FBI Special Agent Kate Camiliere began the week testifying about how the evidence from the social media site Parler relates to the state of mind of the defendants at the time they made the posts. It shows a propensity to commit violence, she said, a not-insignificant thing given the actual violence that occurred during the riot at the U.S. Capitol on Jan. 6, 2020, which the defendants either committed themselves or publicized on Parler.
Defense attorney Nick Smith, whose client, Ethan Nordean, described himself as the Proud Boys sergeant-at-arms from Auburn, Washington, quizzed Agent Camiliere about posts referring to the conspiracy theory that the 2020 election was stolen from former President Donald Trump through widespread voter fraud. Smith also brought up videos in which the conspiracy theorist and InfoWars host Alex Jones discusses members of the Proud Boys engaging in violence.

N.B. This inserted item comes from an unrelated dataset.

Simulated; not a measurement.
{"fragment": "Al(Me-amd)", "formula": "AlC4H9N2", "abbreviations": {"Me-amd": "N,N'-dimethylacetamidinate, C4H9N2"}, "face": "Ru(10-11)", "about": "Part of a network of reactions for the thermal atomic layer deposition of Ru on itself. The slab was cut from the crystal at rev-vdW-DF2's lattice (a = 2.711, c = 4.276 Å), and is 6.5 Å thick, with its lowest 50% of atoms held. In rev-vdW-DF2 its surface energy is 10% above that of the lowest face that was tried, (0001). In rev-vdW-DF2's tests of this slab with Cl, CO and an adatom, a finer k-mesh than the energies' moved an energy of adsorption by up to 0.02 eV (1.0%), a wider cell (where the site was the same) by 0.008 eV (0.4%), and more held layers by 0.09 eV (4.8%), where the percentages are of those energies' mean size.", "method": "Plane-wave PAW DFT. rev-vdW-DF2 made the structures and vibrations, from starts that learned potentials proposed, and r²SCAN+rVV10, optB88-vdW and RPBE are single points on those structures. optB88-vdW is close kin to rev-vdW-DF2, so their agreement shows little, and RPBE has no dispersion, so it binds large fragments too weakly. A star marks what is adsorbed. Each fragment is alone in its cell on a clean face, where a film that grows is crowded and rough. Energies are electronic, with no zero-point energy unless they say so. The slab is Ru56, with its lowest 28 atoms held, in a cell of 0.93 nm² by 25 Å, with a dipole correction. Its k-mesh is 2×2 shifted for structures and 3×3 for energies, which are extrapolated from a Gaussian smearing of 0.2 eV. Each energy had a search for lower electronic states. rev-vdW-DF2's also tested for a magnet, and the other methods have spin only where it found one. Free molecules and solids were relaxed in rev-vdW-DF2 too, in cells and meshes of their own, and each method has one cutoff for them and the slab. Atoms count as bonded within 1.22 times the sum of their covalent radii plus 0.1 Å, and hollows of different stacking aren't told apart.", "search": "The learned potential PET-MAD relaxed 112 starts, which were made by docking it at random sites. It then tried 96 changes to the lowest. Another learned potential relaxed 144 more starts. DFT relaxed 5 of the proposed structures.", "known_errors": ["Against 9 binding energies of H, O and small molecules on Ru, Rh and Ir, derived from measurements, the mean absolute error was 0.33 eV (29% of the mean size) in rev-vdW-DF2, 0.49 (43%) in r²SCAN+rVV10, 0.33 (29%) in optB88-vdW and 0.29 (25%) in RPBE. In rev-vdW-DF2, all of them were too strong. RPBE's error is mostly that of NH₃ and two alkanes, which it binds too weakly or not at all. In rev-vdW-DF2, 7 differences between them of over 0.2 eV (0.61 on average) were 25% off, and 100% had the right sign. So rev-vdW-DF2 missed our pass mark (0.2 eV and 25%, with differences under 50% off and 85% right in sign). Trends between faces are barely tested. No measured case had a halogen, a precursor or a large ligand, or was on Mo or a compound.", "In all 26 whole reactions that were checked against tabulated enthalpies (of metal halides, carbonyls and RuO₄), all four methods put the way from the gaseous precursor to the film too far uphill, by a mean 1.6 to 1.9 eV a molecule (47% to 57% of the mean size). Their spread doesn't show this error, and how it's shared among the steps is unknown.", "A random 75 early fragments were searched again, about three times as hard and from another seed. In rev-vdW-DF2 that found a state over 0.1 eV lower (3% of a mean formation energy) in 6 of them, by at most 0.8 eV. The larger ones among them had had about 50 to 65 starts on PET-MAD, where later ones have 112."], "first_starts_that_became_something_else_on_PET-MAD": {"Al* + Me-amd*": 1}, "formation_energy_eV": {"reaction": "Al(solid) + 4 CH4(g) + 2 NH3(g) → Al(Me-amd)* + 6.5 H2(g)", "rev-vdW-DF2": 0.67, "r²SCAN+rVV10": 0.95, "optB88-vdW": 0.6, "RPBE": 3.51, "range": "2.91 eV, 203% of their mean size (0.35 eV without RPBE)", "signs": "agree"}, "in_rev-vdW-DF2": {"bonded": "Al to 4 Ru; N to 2 Ru; C to 1 Ru; N to 1 Ru", "bonds_to_the_slab_Å": {"Al1–Ru(s)": [2.47, 2.54, 2.55, 2.56], "N6–Ru(s)": [2.11, 2.13], "C7–Ru(s)": [2.13], "N12–Ru(s)": [2.2]}, "own_bonds_Å": {"C2–N6": 1.47, "N6–C7": 1.41, "C7–C8": 1.51, "Al1–N12": 1.91, "C7–N12": 1.45, "N12–C13": 1.48}, "bader_charge_e": 0.59, "bader_charges_e": {"Al1": 1.57, "C2": 0.31, "N6": -1.01, "C7": 0.55, "C8": 0.02, "N12": -1.26, "C13": 0.29}, "work_function_eV": {"clean": 5.2, "with_it": 3.91}, "d_band_centre_of_the_bonded_atoms_when_clean_eV": -1.38, "largest_move_of_a_slab_atom_Å": 0.17, "wavenumbers_cm-1": "124 134 136 152 173 207 222 232 234 242 264 284 316 353 379 434 519 573 652 761 905 996 1014 1036 1068 1080 1095 1133 1172 1233 1347 1379 1386 1395 1408 1420 1421 1435 1436 2881 2892 2901 2945 2957 2977 2986 3001 3026", "poses_and_their_eV_above_it_on_the_structures_mesh": [["Al to 4 Ru; N to 2 Ru; C to 1 Ru; N to 1 Ru", 0.0], ["Al to 4 Ru; N to 2 Ru; C to 1 Ru; N to 1 Ru", 0.05], ["Al to 4 Ru; N to 2 Ru; C to 1 Ru; N to 1 Ru", 0.18], ["Al to 4 Ru; N to 1 Ru", 0.33], ["Al to 4 Ru; N to 1 Ru (×2); C to 1 Ru", 0.38]], "structure_Å": "Al1 0.00 0.00 1.49; C2 4.94 1.64 2.57; H3 5.43 0.67 2.78; H4 4.61 2.10 3.52; H5 5.69 2.30 2.10; N6 3.79 1.50 1.68; C7 2.75 0.62 2.05; C8 2.96 -0.34 3.21; H9 2.18 -1.11 3.18; H10 2.90 0.19 4.18; H11 3.93 -0.85 3.15; N12 1.42 1.18 1.96; C13 1.21 2.35 2.85; H14 1.92 3.16 2.61; H15 1.33 2.05 3.90; H16 0.19 2.74 2.69; Ru(s) 1.24 1.44 -0.22; Ru(s) 1.24 -1.35 -0.28; Ru(s) -1.48 -1.36 0.04; Ru(s) -1.49 1.44 0.01; Ru(s) 3.49 2.83 0.07; Ru(s) 3.51 0.04 0.15"}, "run_times": ["a search for a fragment's poses with the learned potential PET-MAD (72 atoms): 785 s on 16 vCPUs (Intel Xeon).", "relaxations with a learned potential, and not DFT (72 atoms): 19 s on one shared H100.", "rev-vdW-DF2 relaxation of a slab, 6 runs (56 to 72 atoms): 27 to 205 s each on 16 vCPUs (AMD EPYC, Intel Xeon).", "rev-vdW-DF2 single point on a slab, with a search for lower electronic states, 3 runs (56 to 72 atoms): 19 to 386 s each on 16 vCPUs (AMD EPYC).", "r²SCAN+rVV10 single point on a slab, with a search for lower electronic states, 2 runs (56 to 72 atoms): 107 to 377 s each on 16 vCPUs (AMD EPYC, Intel Xeon).", "optB88-vdW single point on a slab, with a search for lower electronic states, 2 runs (56 to 72 atoms): 68 to 95 s each on 16 vCPUs (Intel Xeon).", "RPBE single point on a slab, with a search for lower electronic states, 2 runs (56 to 72 atoms): 29 to 41 s each on 16 vCPUs (AMD EPYC).", "rev-vdW-DF2 force constants of an adsorbate by finite differences in the DFT code, 3 runs (72 atoms): 464 to 814 s each on 16 vCPUs (AMD EPYC, Intel Xeon)."]}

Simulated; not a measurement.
{"formula": "CeMg2Ni9", "space_group": "R-3m", "property": "surface energy and work function", "of": {"face": "(0 0 0 1)", "terminations": ["Ni, with Mg at 0.52 Å beneath it as cut", "Mg, with 3 Ni at 1.41 Å beneath it as cut"]}, "method": {"name": "r²SCAN on a slab", "program": "dft", "known_error": "In our r²SCAN tests on four faces of Fe and Ni, work functions were 0.25 to 1.0 eV too low, and Fe's mean surface energy matched measurement; other magnets' are untested."}, "notes": ["The slab was started in the crystal's magnetic order, and no other was tried at the face.", "Its f electrons can settle in other orbitals than the crystal's, which isn't checked directly. In our tests that moved a metal's surface energy by about 0.1 J/m², and made an oxide's far too high.", "The surface stress is rough: in our test on one face of a metal, it went from 0.8 to 1.9 N/m with the mesh and the thickness.", "The moments are sizes, for each element's outermost atoms, however deep those lie. Each is within a sphere whose radius is about 0.4 of its atom's shortest bond, so a change in that bond at the face changes the value by that alone.", "The cut breaks 44.9 Mg–Ni (2.80 to 2.83 Å), 15.0 Mg–Mg (2.96 Å) and 15.0 Ni–Ni (2.38 Å) bonds per nm², for the two new faces together.", "The slab's two sides differ, so its energy and stress are their means, and any pair of numbers is in the order of the terminations.", "The slab is bare and stoichiometric. A learned potential (PET-OMat) chose its cut and starting positions, from which r²SCAN relaxed it, with its middle held. A reconstruction may have been missed, and no other thickness was tried.", "The remaining notes are on the crystal's structure and ground state.", "r²SCAN leaves the 4f electron of trivalent Ce at the Fermi level, which can make an insulator a metal. A partly filled 4f shell has several states in r²SCAN, and a calculation can end in one that is up to 0.1 eV per atom above the lowest."], "caution": "The crystal's structure or ground state is in some doubt; see the notes after the results.", "values": {"mean_surface_energy_J_per_m2": 1.92, "work_function_eV": [3.61, 3.29], "mean_tensile_surface_stress_averaged_over_directions_N_per_m": 1.2, "outer_atoms_move_out_from_slab_middle_A": [{"Ni": -0.08}, {"Mg": -0.21}], "moment_within_spheres_of_topmost_atoms_μB": [{"Ni": 0.62, "Ce": 0.39}, {"Ni": 0.63, "Ce": 0.35}], "their_moment_within_spheres_in_the_crystal_μB": [{"Ni": 0.31, "Ce": 0.4}, {"Ni": 0.41, "Ce": 0.4}]}, "structure": {"cell": {"a": 4.812, "c": 23.494}, "sites": [["Ce", "3a", 0, 0, 0], ["Mg", "6c", 0, 0, 0.1447], ["Ni", "3b", 0, 0, 0.5], ["Ni", "6c", 0, 0, 0.3341], ["Ni", "18h", 0.1651, 0.8349, 0.2486]], "relaxed_in": "r²SCAN", "starting_structure": "a calculated one from the Materials Project", "slab": {"atoms": 24, "thickness_A": 15.7, "surface_cell": {"a": 4.81, "b": 4.81, "gamma": 120.0}}}, "ground_state": {"method": "r²SCAN", "program": "dft", "energy_above_hull_meV_per_atom": 0, "magnetic_order": "ferrimagnetic"}, "notes_on_the_results": {"notes": ["Another cut of this face gives 1.9 J/m².", "The remaining notes are on the crystal's structure and ground state.", "DFT often gives a metal weak moments that the real one lacks, so this one's may not be real."]}, "run_times": {"this_property": ["The learned potential PET-OMat, first guess at the structure, which DFT may not use (12 atoms): 8 s on 4 vCPUs (AMD EPYC).", "The learned potential PET-OMat, screening and relaxations of candidate slabs, 4 runs (at most 96 atoms): from 71 s (1 face) to 4.0 min (12 faces) on 16 vCPUs, summing to 7.9 min.", "r²SCAN relaxation in a fixed cell, 5 runs (spin-polarised, cell with vacuum): from 55 s (24 atoms, 64 k-points, 4 steps) to 6.4 min (48 atoms, 40 k-points, 4 steps) on 16 vCPUs, summing to 18 min.", "r²SCAN single point, 10 runs (spin-polarised): from 43 s (24 atoms, 144 k-points, cell with vacuum) to 12 min (72 atoms, 48 k-points, cell with vacuum) on 16 vCPUs, summing to 39 min.", "Together these used 17 vCPU-hours.", "These runs were for 5 cuts of its faces together."]}}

The witness conceded Smith's query about how the defendants were part of a subset of perhaps millions of Americans posting questions about the election results.
She demurred, however, at Smith's suggestion that the posts would be "proof of a nationwide conspiracy."
Postings on Parler are not intrinsically a criminal conspiracy unless followed by action, Camiliere argued, but emphasizing as well that the occurrence of an action after a message does not mean the message caused the conspiracy.
Camiliere also denied Smith's suggestion that the government cherry-picked from what he called a universe of thousands of Parler posts to suggest that the defendants had a criminal agreement.
It was only while investigating the crimes that the defendants committed on Jan. 6, Camiliere said, that authorities looked at the posts made by the defendants.
The agent denied another question from Smith about what the evidence said about the propensity of the Proud defendants to commit violence again. She said the evidence shows the history of the group with which they were associating at the time.
Camiliere's cross-examination is expected to continue Wednesday. U.S. District Judge Thomas Kelly, a Trump appointee, is presiding over the trial.
The government charged the five defendants with seditious conspiracy, saying their mobilization of the mob into the Capitol on Jan. 6, 2021, led "to dismantling of metal barricades, destruction of property, breaching of the Capitol building, and assaults on law enforcement.”
Standing trial alongside Nordean are Proud Boys leader Enrique Tarrio; a self-described Proud Boys organizer Joseph Biggs, of Ormond Beach, Florida; Zachary Rehl, former president of the Proud Boys chapter in Philadelphia; and Dominic Pezzola, a member of the group's chapter in Rochester, New York.
In addition to seditious conspiracy, which carries a 20-year maximum prison sentence, the defendants all face one count of conspiracy to prevent an officer from discharging any duties. Pezzola faces a robbery charge. All have pleaded not guilty.
The government has so far charged approximately 950 people in connection with the Capitol riot. As of Jan. 6, about 364 people had pleaded guilty to misdemeanors, and about 119 had pleaded guilty to felonies. Approximately 192 people have been sentenced to prison time.
Jury selection is slated to begin Wednesday in case against members of the Oath Keepers, another far-right group that has already seen two groups of members convicted of seditious conspiracy charges.